Surface modification of multi-wall carbon nanotubes by nitrogen attachment

Commercial multiwall carbon nanotubes (MWCNT-s) were treated by RF activated N2 gas plasma at (nominally) room temperature. Treatment time of 5 to 10 min was applied at negative bias varying in the 0–300 V range. Surface chemical alterations were followed by X-ray photoelectron spectroscopy (XPS). All the applied treatments resulted in a significant build-up of nitrogen in the surface of MWCNT-s. The amount of nitrogen varied between 19 and 25 at.% depending on the treatment time and, in a lesser extent, also on biasing conditions. Interestingly, the nitrogen attachment was also significant (20 at.%) when the treatment commenced without bias. Evaluating the high-resolution N1s XP spectral region, typically three different chemical bonding states of the nitrogen was delineated. Peak component at 398.3 ± 0.3 eV is assigned to CNC type, at 399.7 ± 0.3 eV to sp2 N in melamine-type ring structure and at 400.9 ± 0.3 eV to N substituting carbon in a graphite-like environment. Identical chemical bonding of the nitrogen was detected on the surface of highly oriented pyrolytic graphite (HOPG) and on microcrystalline graphite surfaces treated in the same way for comparison.
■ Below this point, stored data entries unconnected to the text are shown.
First-principles data

Within PBEsol, Ga6InN7 [R-3m] is found to have a volume of 9.9 Å³/atom.

Li16Nb2N8O [R-3] (+1.6% biaxial strain in the (0001) plane) was studied in PET-OMat-S (machine-learned potential), where its volume equals 9.9 Å³/atom.

monoclinic ordered AlTa0.5Nb0.5O4 [Cm, No. 8] (-1.2% biaxial strain in the (010) plane) was studied in SevenNet-l3i5 (machine-learned potential), where its volume equals 12.0 Å³/atom.

hexagonal ordered PbS0.25Se0.75 [P-6m2, No. 187] was studied in PET-OMat-S (machine-learned potential), where its volume equals 35.9 Å³/atom.

rhombohedral ZrSrN2 [R-3m, No. 166] (-1.6% biaxial strain in the (0001) plane) was studied in LDA, where its volume equals 13.5 Å³/atom.

Within PBE, CsCl-type cobalt aluminide (+0.5% biaxial strain in the (110) plane) is found to have a volume of 11.7 Å³/atom.

15R-SiC [R3m] (-0.75% biaxial strain in the (0001) plane) was studied in PET-OMat-S (machine-learned potential), where its volume equals 10.3 Å³/atom. Measurements on unstrained SiC (P3m1) find a volume of 10.33 Å³/atom (diffraction).

monoclinic VNiTe4 [P21/m, No. 11] (-2.4% uniaxial strain along [010]) was studied in PBEsol, where its volume equals 23.6 Å³/atom.

Within PBE, rhombohedral GaZnYO4 [R3m, No. 160] is found to have a volume of 12.8 Å³/atom.

orthorhombic ZrLi4S3O [Cmc21, No. 36] was studied in SevenNet-l3i5 (machine-learned potential), where its volume equals 18.0 Å³/atom.

monoclinic ordered Sc1.5Al1.5YN4 [Cm, No. 8] was studied in PBE, where its volume equals 11.6 Å³/atom.

Within PBEsol, tetragonal NiHfSi2 [P4/mmm, No. 123] is found to have a volume of 13.9 Å³/atom.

First-principles data

AsSe2 [C2/m] was studied in r2SCAN+rVV10, where its ΔEf equals -0.07 eV/atom.

tetragonal SrMgSF₂ [No. 99] was studied in DFT (r2SCAN), where its largest linear electro-optic coefficient equals 1.43 pm/V, its largest product of the cubed refractive index and the Pockels coefficient equals 8.10 pm/V and its max. EO figure of merit n³r/εr (εr parallel to the field) equals 1.03 pm/V.

Conduction electrons in trigonal thallium tungstate [No. 164] was studied in HSE06 with spin–orbit coupling, where its thermopower at 900 K for a doping level of 1e+18 cm⁻³ equals -746 uV/K, its thermopower at 900 K for a doping level of 1e+19 cm⁻³ equals -548 uV/K, its thermopower at 900 K for a doping level of 1e+20 cm⁻³ equals -349 uV/K and its thermopower at 900 K for a doping level of 1e+21 cm⁻³ equals -152 uV/K.

Conduction electrons in monoclinic MgSnAsP [No. 9] was studied in HSE06 with spin–orbit coupling, where its highest power factor normalised by the relaxation time at 300 K equals 16 ×10¹⁰ W/(m K² s), its highest power factor normalised by the relaxation time at 600 K equals 51 ×10¹⁰ W/(m K² s) and its highest power factor normalised by the relaxation time at 900 K equals 86 ×10¹⁰ W/(m K² s).

monoclinic Sn₄(C₂O₄)(PO₄)₂ [No. 14] was studied in DFT (r2SCAN), where its calculated direct gap Eg,dir with spin-orbit coupling included equals 2.43 eV.

orthorhombic ordered CdTe₀.₇₅S₀.₂₅ [No. 25] was studied in DFT (r2SCAN), where its average static dielectric constant equals 10.5, its average polar optical phonon (POP) energy equals 24 meV and its average phonon energy equals 15 meV.

Within r2SCAN+U and HSE06, monoclinic WSi₂O₆ [No. 15] is found to have a static εr of 7.7.

rucklidgeite (PbBi₂Te₄) [No. 166] (at T = 300 K) was studied in r2SCAN+rVV10, where its phononic part of the thermal conductivity equals 1.3 W/m-K, its lattice thermal conductivity without isotope scattering equals 1.3 W/m-K, its κL at 100 nm grain size equals 0.96 W/m-K, its lattice thermal diffusivity equals 1.1 mm²/s, its CV equals 1.18 MJ/(m³ K) and its anharmonic linewidth/frequency (heat-capacity-weighted, %) equals 2.5.

tetragonal ordered YAs₀.₈P₀.₂ [No. 87] was studied in DFT (r2SCAN), where its a-axis resistivity at 300 K equals 38 μΩ-cm and its resistivity parallel to c at 300 K equals 38 μΩ-cm.

tetragonal ordered CdTe₀.₅Se₀.₅ [No. 115] was studied in r2SCAN+rVV10, where its E_above_hull equals 15 meV/atom, its crystal binding energy relative to isolated atoms equals 2.57 eV/atom, its density equals 5.71 g/cm3 and its formation energy with SOC equals -0.602 eV/atom.

Cu2ZrTe2S [C2/m] (at 300 K) was studied in DFT (r2SCAN), where its a-axis lattice thermal conductivity equals 2.5 W/m-K, its lattice contribution to the b-axis thermal conductivity equals 4.4 W/m-K and its c-axis lattice thermal conductivity equals 1.7 W/m-K.

Within DFT (r2SCAN), hexagonal SrAl₂P₂ [No. 194] is found to have a Sr c-axis RMS displacement at 298 K of 0.093 angstrom, an rms vibrational amplitude of strontium in a direction perpendicular to c at 298 K of 0.084 angstrom, an Al c-axis RMS displacement at 298 K of 0.082 angstrom, an rms vibrational amplitude of aluminum in a direction perpendicular to c at 298 K of 0.090 angstrom, a P c-axis RMS displacement at 298 K of 0.088 angstrom and an rms vibrational amplitude of phosphorus in a direction perpendicular to c at 298 K of 0.079 angstrom.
When rhombohedral ordered Ba0.8Ca0.2Te (space group R-3m) is calculated with PBEsol, the formation energy is -1.7 eV per atom.
In experiments on ZrI2 (phase not stated), the formation enthalpy is -259.41 kJ/mol (298 K). We ran r²SCAN+D3(BJ) on rhombohedral ZrI2 (space group R-3) and found that its formation energy is -1.2 eV per atom.
When trigonal Bi4InSe7 (space group P-3m1) is calculated with vdW-DF3-opt1 (remark: doubtful: it includes the strain energy of another functional's geometry), the formation energy is -0.4 eV per atom.
We ran HSE06 on orthorhombic HgNa2Br4 (space group Cmmm) (remark: doubtful: it includes the strain energy of another functional's geometry) and found that its formation energy is -1.2 eV per atom.
When trigonal Bi2Pb2S5 (space group P-3m1) (ordered P-3m1 structure with 0% unlike-atom pairs) is calculated with r²SCAN+rVV10 (remark: doubtful: it includes the strain energy of another functional's geometry), the formation energy is -0.4 eV per atom.
When tetragonal Al4Ir2Fe (space group I4/mmm) is calculated with MACE-MPA-0 (machine-learned potential), the formation energy is -0.7 eV per atom.
When K5PtAgO2 (space group P4/mmm) is calculated with HSE06 (remark: doubtful: it includes the strain energy of another functional's geometry), the formation energy is -0.7 eV per atom.
We ran rSCAN on trigonal Sn2AgCo (space group P-3m1) (remark: doubtful: it includes the strain energy of another functional's geometry) and found that its formation energy is 0.1 eV per atom.
We ran LDA on tetragonal HgLiNaTe2 (space group I-4m2) and found that its formation energy is -0.6 eV per atom.
When tetragonal MnZnSi (space group P4/nmm) is calculated with SevenNet-0 (machine-learned potential) (remark: not the ground state), the formation energy is -0.1 eV per atom.
We ran MS-PBEl on tetragonal GaHgTe2 (space group I4/mcm) and found that its formation energy is -0.1 eV per atom.
We ran r²SCAN on MnPt4Cd3 (space group Pmmm) and found that its formation energy is -0.5 eV per atom.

Calculated properties

Q: What does r2SCAN meta-GGA give for the (021) surface of Be15MoO16 (space group Cm)?
A: The γ_surf is 0.93 J m-2.

Q: What does the study of a defect (r2SCAN+rVV10, against HSE06's band edges) give for H at an interstitial site in ordered In0.875Ga0.125P (space group F-43m, cubic)?
A: The E_form (mid-gap Fermi level, growth conditions favoring the defect) is 1.53 eV.

Q: What does r2SCAN meta-GGA give for the titanium zinc silicide Ti2ZnSi4 (space group Cmcm, orthorhombic)?
A: The net magnetization is 0.00 Bohr magnetons per atom.

Task: estimate the r2SCAN+rVV10 result for a (10-13)-oriented surface of W-Os compound WOs3 (space group P63/mmc, hexagonal).
Answer: γ_surf 3.84 J m-2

formula; space group; system; method; min. optical phonon freq. at Γ (imag. as negative) [cm^-1]
Ba2Cu3S5 (barium copper sulfide); Cmmm; +2% biaxial strain in the (001) plane; r²SCAN; 19.65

First-principles data

r2SCAN gives Cr2Tl3Cs3Te6 [P-62m, hexagonal] a net magnetic moment of 0.00 μB/atom.
r2SCAN+rVV10 gives Be2BH4F3 [P21, monoclinic] a net magnetic moment of 0.00 μB/atom.
HSE06 predicts that Co2RbF6 [F-43m, cubic] has a net magnetic moment of 0.00 μB/atom.
r2SCAN+U gives Pa2CoO6 [Immm, orthorhombic] a net magnetic moment of 0.00 μB/atom.
r2SCAN predicts that Re4CoAl3 [P4/mmm] has a net magnetic moment of 0.04 μB/atom.
r2SCAN predicts that Pb2Na2O3 [I213, cubic] has a net magnetic moment of 0.00 μB/atom.
PBE predicts that infinite-layer SrFeO2 [P4/mmm] has a net magnetic moment of 0.78 μB/atom.
r2SCAN+U gives FeNiIO6 [P42nm, tetragonal] a net magnetic moment of 0.33 μB/atom.
r2SCAN+U gives MnCO3 [R3, rhombohedral] a net magnetic moment of 0.00 μB/atom.
r2SCAN gives Ni6Mn2H [Fm-3m, cubic] a net magnetic moment of 1.21 μB/atom.
r2SCAN+rVV10 gives Th6Bi2Sb [I4/mmm] a net magnetic moment of 0.00 μB/atom.
r2SCAN+U+rVV10 gives monoclinic MnLiO2 a net magnetic moment of 0.00 μB/atom.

Simulation summary

Task: estimate the DFT-HSE06 result for CdMgB₄C₄ in P2/m (remark: doubtful: it includes the strain energy of another functional's geometry).
Answer: energy of mixing from MgB2C2 and CdB2C2 in the Pnnm structure 6.690 meV/atom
DFT results

We ran MACE-MPA-0 (machine-learned potential) on CsTe₂O₆ (R-3m) (remark: doubtful) and found that its heat of formation is -1.37 eV/atom.

When VNiSi (F-43m) is calculated with MACE-MPA-0 (machine-learned potential), the heat of formation is -0.33 eV/atom.

We ran PBE on Zr₄CP₄ (I4/mmm) (remark: doubtful: it includes the strain energy of another functional's geometry) and found that its heat of formation is -0.58 eV/atom.

We ran r2SCAN on Ba3ZrHf2O9 (P-3m1) and found that its heat of formation is -3.64 eV/atom.

When Ti₃HfCN₃ (R3m) is calculated with LAK (remark: doubtful: it includes the strain energy of another functional's geometry), the heat of formation is -1.61 eV/atom.

When NaSnSb (P4/nmm) is calculated with PBEsol, the heat of formation is -0.13 eV/atom.

We ran PBE on ZrSiC2 (P-4m2) (remark: doubtful: it includes the strain energy of another functional's geometry) and found that its heat of formation is 0.04 eV/atom.

We ran PBEsol on rock-salt InN and found that its heat of formation is 0.12 eV/atom. Experimentally, InN (P63mc) has a formation enthalpy of -0.0911 eV/atom (298 K).

We ran PBE on cubic RbPbBr3 (Pm-3m) and found that its heat of formation is -1.34 eV/atom.

We ran PBE on VNbN (P3m1) (remark: doubtful: it includes the strain energy of another functional's geometry) and found that its heat of formation is -0.83 eV/atom.

We ran MACE-MPA-0+D3(BJ) (machine-learned potential) on BeCd₂HgS₄ (Pmm2) and found that its heat of formation is -0.63 eV/atom.

We ran r²SCAN+rVV10 on HfPtSe₄ (P2/m) (remark: doubtful: it includes the strain energy of another functional's geometry) and found that its heat of formation is -0.91 eV/atom.

We ran r2SCAN on Nb₃VCN₃ (Pmm2) and found that its heat of formation is -1.04 eV/atom.

We ran r2SCAN on Nb₂SSe₂Te (P3m1) (remark: doubtful: it includes the strain energy of another functional's geometry) and found that its heat of formation is -0.88 eV/atom.

We ran LDA on 4H-BaRuO₃ (remark: doubtful: it includes the strain energy of another functional's geometry) and found that its heat of formation is -2.17 eV/atom.

We ran r2SCAN on PbAu₂O₄ (I4₁/a) (remark: doubtful) and found that its heat of formation is -0.62 eV/atom.

We ran LDA on Zr₆MnTe₂ (P-62m) and found that its heat of formation is -0.57 eV/atom.

We ran PBE on Al₄C₂Sn (R3m) and found that its heat of formation is 0.08 eV/atom.

When sphalerite (ZnS) is calculated with WC (remark: doubtful: the k-mesh, or the interpolation on it, may be too coarse), the heat of formation is -0.83 eV/atom. In experiments on it, the formation enthalpy is -205.98 kJ/mol (298 K, more stable of two crystalline forms).

When NaAgCuF₄ (Pc) is calculated with PBE+D3 (remark: doubtful: it includes the strain energy of another functional's geometry), the heat of formation is -1.73 eV/atom.

When ordered VSe₁.₅Te₀.₅ (Pmn2₁) is calculated with PBE+D3(BJ), the heat of formation is -0.58 eV/atom.

We ran SevenNet-l3i5 (machine-learned potential) on SrBaZr₂O₆ (Pmm2) and found that its heat of formation is -3.21 eV/atom.

When RuSi (P4/nmm) is calculated with PET-OMAD-S (machine-learned potential), the heat of formation is -0.53 eV/atom. In experiments on RuSi (phase not stated), the formation enthalpy is -67 kJ/mol, or -0.347 eV/atom (298 K).

We ran PBEsol on ZrGe₂SiO₈ (P1) and found that its heat of formation is -2.33 eV/atom.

Estimating the penetration depth of the nitrogen atoms by the SRIM program it was concluded that at the applied DC bias energy range the implanted nitrogen is incorporated in the top 2–4 monoatomic layers of the samples. A model for the distribution of the chemically bonded nitrogen on the outer walls of the MWCNT-s is proposed.

Research highlights
► Large amount of nitrogen, 19–23 atomic % could be incorporated into the carbon matrix at short 5–10 min treatment time.
► Three chemical states of N were delineated as CNC in pyridine, diazine/triazine and N in a graphite type environment.
► N is incorporated in the top 2–4 monoatomic layers, according to calculated penetration depth at the applied bias.